Within that declining GFR, the overall drop is driven by a nine percent decline among women ages 15 to 19 and a four percent decline among women ages 20 to 29. The 2016 fertility rate for women in their 20s was the lowest on record. By contrast, the fertility rate for women ages 30 to 49 increased, while the birth rate for women age 50 and over remained essentially stable. All of this contributed to the progressive increase in the average age of first birth.
The total fertility rate (TFR)—which estimates the number of births a group of 1,000 women would have over their lifetimes—also fell one percent, to 1,820.5 births per 1,000 women. This is lower than the TFR replacement rate (2,100 births per 1,000) women, the rate needed for a generation to replace itself. TFR fell below replacement for all ethnic groups, including Hispanics, who had been above replacement prior to 2016. The U.S. has been below replacement since 1971, the CDC noted.
The out-of-wedlock birthrate declined less than one percent in 2016 as compared against 2015, down to 39.8 percent of all births from 40.3 percent in the previous year. That is down, but not substantially, from the 2009 peak of 41 percent of births. The rate of out-of-wedlock births for teens fell, with the rate for women age 15 to 17 hitting an all time low. However, the same rate for women age 35 and over actually rose between 2015 and 2016, hitting what the CDC termed "historic peaks."
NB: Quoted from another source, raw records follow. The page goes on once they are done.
DFT results

Compound & Space group & Case & Method & Remark & Result \\
\hline
MeOH adsorbed on W(110), with half a layer of O in threefold hollows (2×1) & - & molecular adsorption, coverage 0.88 nm⁻² & r²SCAN+rVV10 & - & deformation energy of the surface 0.22 eV; deformation energy of the adsorbate 0.04 eV; interaction energy of the deformed adsorbate and surface -1.21 eV; nonlocal dispersion term of the adsorption energy -0.26 eV; zero-point energy change on adsorption 0.07 eV; highest harmonic wavenumber of the adsorbate 3566 cm-1 \\
SiMeCl3 adsorbed on α-quartz SiO2(0001) with 9.7 geminal silanols per nm² & - & molecular adsorption, coverage 0.70 nm⁻² & ωB97M-V//r²SCAN+rVV10 & the same calculation in r2SCAN+rVV10 missed its lab check & adsorption energy (negative if bound) -0.41 eV \\
splitting of SiH$_3$N(CH$_3$)$_2$* into co-products N(CH$_3$)$_2$* and SiH$_3$* on the (321) face of molybdenum & - & - & RPBE//rev-vdW-DF2 & not checked against measurements & reaction energy (each species adsorbed separately) -1.23 eV \\
amorphous In-Zn-O with In:Zn = 1:3 & - & Zn atom (bonded to 4 O; 3.74 Å from the defect) at interstitial H (charge +1; as a hydroxyl; nearest metals Zn at 2.3 Å, Zn at 2.4 Å, Zn at 2.5 Å, Zn at 2.6 Å and Zn at 2.7 Å) & r²SCAN & such values missed their lab check; a learned potential made the glass & quadrupole coupling C_Q of ⁶⁷Zn 15.7 MHz; field-gradient asymmetry η 0.40 \\
amorphous Al2O3 with 7.2 OH per nm² & - & reaction O-H* + HfCp2Cl2 → O-Hf(C5H5)2Cl* + HCl (HfCp2Cl2 = dichlorobis(cyclopentadienyl)hafnium), 1.11 nm² cell, gas at 10 Pa & transition-state theory on HSE06-D3(BJ)//r²SCAN+rVV10 & r2SCAN+rVV10 missed its lab check on sticking probabilities; no saddle was found; one patch of a glass that a learned potential made; the slab has a lower form; with estimated vibrations & log10 of the net rate per site in s⁻¹, ignoring competing reactions (150 °C) 4.1; log10 of the net rate per site in s⁻¹, ignoring competing reactions (250 °C) 4.1; log10 of the net rate per site in s⁻¹, ignoring competing reactions (350 °C) 4.0; log10 of the net rate per site in s⁻¹, ignoring competing reactions (450 °C) 4.0 \\
clean anatase TiO$_2$(101) & - & ligand transfer O* + SO2Cl2 → O-SO2Cl* + Cl*, which hands Cl to a top Ti atom (originally bonded to 5 O), in-plane supercell area: 1.55 nm2 & HSE06-D3(BJ)//r²SCAN+rVV10 & not checked against measurements & activation barrier (from the adsorbed state) 1.17 eV; transition-state energy (relative to the separated reactants) 0.38 eV; reverse barrier 2.22 eV; overall barrier (largest rise from any state to a later one) 1.17 eV \\
AlN & - & Ni-for-Al substitution, lowest formation energy configuration for each q & HSE & not checked against measurements & lowest principal value of the elastic dipole (positive if it expands the crystal) (charge 0) 1.7 eV; middle principal value of the elastic dipole (positive if it expands the crystal) (charge 0) 1.7 eV; highest principal value of the elastic dipole (positive if it expands the crystal) (charge 0) 2.0 eV \\
Ta(C$_2$H$_5$)Cl$_4$(a) + H(a) → TaCl$_4$(a) + C$_2$H$_6$(a) on Al$_3$Ta(110) (Al-terminated) & - & - & harmonic transition-state theory on optB88-vdW//rev-vdW-DF2 & the same calculation in rev-vdW-DF2 missed its lab check on barriers; a lower minimum lies just before the saddle & log10 of the forward rate constant in s⁻¹ (200 °C, per site at unit coverages) 9.2; log10 of the forward rate constant in s⁻¹ (300 °C, per site at unit coverages) 9.9; log10 of the forward rate constant in s⁻¹ (400 °C, per site at unit coverages) 10.3 \\
ZrSiO$_4$ & I4$_1$/amd & Li at an interstitial site, dopant-favourable growth limit, μ_Li − μ_Li(elemental) = -1.23 eV & r²SCAN with HSE06 band edges & a lower state may be missing; not checked against measurements & formation energy with Fermi level at valence band top (charge +1) -3.34 eV; formation energy with Fermi level in mid gap -0.12 eV \\
amorphous InGaZnO4 & - & O atom (of a hydroxyl; neighbours Zn at 1.93 Å (which has 4 O), In at 2.13 Å (6 O), Zn at 2.17 Å (5 O); H at 0.979 Å; 0.98 Å from the defect) at interstitial H (charge +1; as a hydroxyl; nearest metals Zn at 2.2 Å, Zn at 2.4 Å, In at 2.5 Å, Ga at 2.7 Å and Ga at 2.8 Å) & LAK ΔSCF on r²SCAN geometries & a learned potential made the glass; without the cell's charged background, about 0.2 eV higher per unit of positive charge & core-level O 1s binding-energy shift (relative to its element's mean in the defect-free film) 1.68 eV \\
splitting of RuO(OH)* into co-products RuO* and OH* on the (10$\bar{1}$1) face of ruthenium & - & - & harmonic transition-state theory on r²SCAN+rVV10//rev-vdW-DF2 & the same calculation in rev-vdW-DF2 missed its lab check on barriers & log10 of the forward rate constant in s⁻¹ (200 °C) 6.2; log10 of the forward rate constant in s⁻¹ (300 °C) 7.4; log10 of the forward rate constant in s⁻¹ (400 °C) 8.3; log10 of the backward rate constant in s⁻¹ (300 °C, per site at unit coverages) 7.8 \\
SrRuO$_3$/t-BaTiO$_3$ (P4mm)/SrRuO$_3$ (001) junction with SrO-terminated electrodes at zero bias (short circuit) & - & monodomain ferroelectric of 17 cation planes with TiO$_2$ terminations, biaxially strained by -2.2%, cubic-perovskite-type SrRuO$_3$ epitaxially strained to it, atomically sharp interfaces & r²SCAN+rVV10 & not checked against measurements & lower principal strain of the electrode to fit the film (positive if tensile) -1.1 %; higher principal strain of the electrode to fit the film (positive if tensile) -1.1 % \\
Simulation summary

| compound | symmetry | system | method | remark | surface energy γ [J/m^2] |
|---|---|---|---|---|---|
| ordered Ba0.5Sr0.5I2 | P2_12_12_1 | (111) surface plane | r2SCAN+rVV10 | - | 0.31 |
| TlLuO2 | R-3m | (10-17) surface plane | r2SCAN | may be polar | 0.70 |
| Pt3Te8 | R-3 | (10-10) surface plane | RPBE | - | 0.11 |
| MnIn23As8Se23Br | Cm | (112) surface plane | r2SCAN+rVV10 | perhaps lowered by a distortion | 0.67 |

Calculated properties

compound & symmetry & case & method & magnetic moment per atom [Bohr magnetons per atom] \\
\hline
RhCoNiAl3 & P3m1 & (11-20) surface, 8.2 Å film & r²SCAN & 0.19 \\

First-principles data

When the dissociation of adsorbed CH<sub>2</sub>OH into adsorbed CHOH and H on the Al/Co-terminated CoAl(110) surface is calculated with r2SCAN+rVV10//rev-vdW-DF2 (remark: not checked against measurements; the slab's lower magnetic state isn't used), the reaction energy for separately adsorbed reactants and products is -0.28 eV.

DFT (PBEsol) predicts that the Co$_{2}$CuNi (11-20) surface (space group P3m1) (4.9-Å-thick slab) has a surface energy of 2.66 J/m². hybrid DFT (HSE06) gives the (11-20) surface of MgCd2Zn2Se5 (space group R3m) (4.1 Å film) a surface energy of 0.27 J/m². DFT (LDA) gives the C$_{4}$Ge$_{3}$Si (010) surface (space group Cm) (16.3-Å-thick slab) (remark: doubtful: it includes the strain energy of another functional's geometry) a surface energy of 1.03 J/m². DFT (r2SCAN) gives the (111) surface of Pt3O4 (space group Pm-3n) (6.4 Å film) a surface energy of 1.70 J/m². r2SCAN+rVV10 predicts that the Al$_{3}$Ge$_{2}$NiY$_{3}$ (10-10) surface (space group P-62m) (11.9-Å-thick slab) has a surface energy of 1.32 J/m². MS2 predicts that the O$_{4}$SbTl (010) surface (space group Cmmm) (10.8-Å-thick slab) (remark: doubtful: it includes the strain energy of another functional's geometry) has a surface energy of 0.42 J/m². MACE-MPA-0 (machine-learned potential) predicts that the CLa$_{6}$N$_{2}$ (100) surface (space group P-1) (10.7-Å-thick slab) (remark: doubtful) has a surface energy of 0.65 J/m². mBEEF predicts that the AgMg$_{2}$Ni (110) surface (space group P4/mmm) (10.8-Å-thick slab) (remark: doubtful: it includes the strain energy of another functional's geometry) has a surface energy of 1.10 J/m².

While the out-of-wedlock birth rate is down as compared against recent years, it still remains at historic highs over the past several decades. A report released last year by the Social Capital Project (SCP) explained the out-of-wedlock birthrate has risen to its current average of around 40 percent from just five percent in 1960.
The SCP attributes this overall rate spike to a coincidence of factors, including an increase in single people having sex, a decrease in the number of abortions, and an increase in the age of first marriage. But most notably, the report attributes the increase to the vanishing of so-called shotgun weddings, that is, weddings prompted by an otherwise out-of-wedlock pregnancy.
"The decline in shotgun marriage has been a bigger factor than changes in either nonmarital or marital pregnancy rates taken individually … the unwed birth share would have risen only to 27 percent if shotgun marriage rates had stayed as high as in the early 1960s while everything else changed," the report claims.
Regardless of the cause of the boom in out-of-wedlock births, the children of unmarried parents fare far worse than counterparts whose parents are married. Those children and their families experience high levels of instability, are far more reliant on government welfare programs, and perform worse on cognitive tests, according to The Fragile Families and Child Wellbeing Study, jointly conducted by researchers at Princeton and Columbia.
"Single mothers and mothers in unstable partnerships engage in harsher parenting practices and fewer literacy activities with their child than stably married mothers. Family instability also reduces children's cognitive test scores and increases aggressive behavior. The increase in aggression is especially pronounced among boys," a summary of the report noted.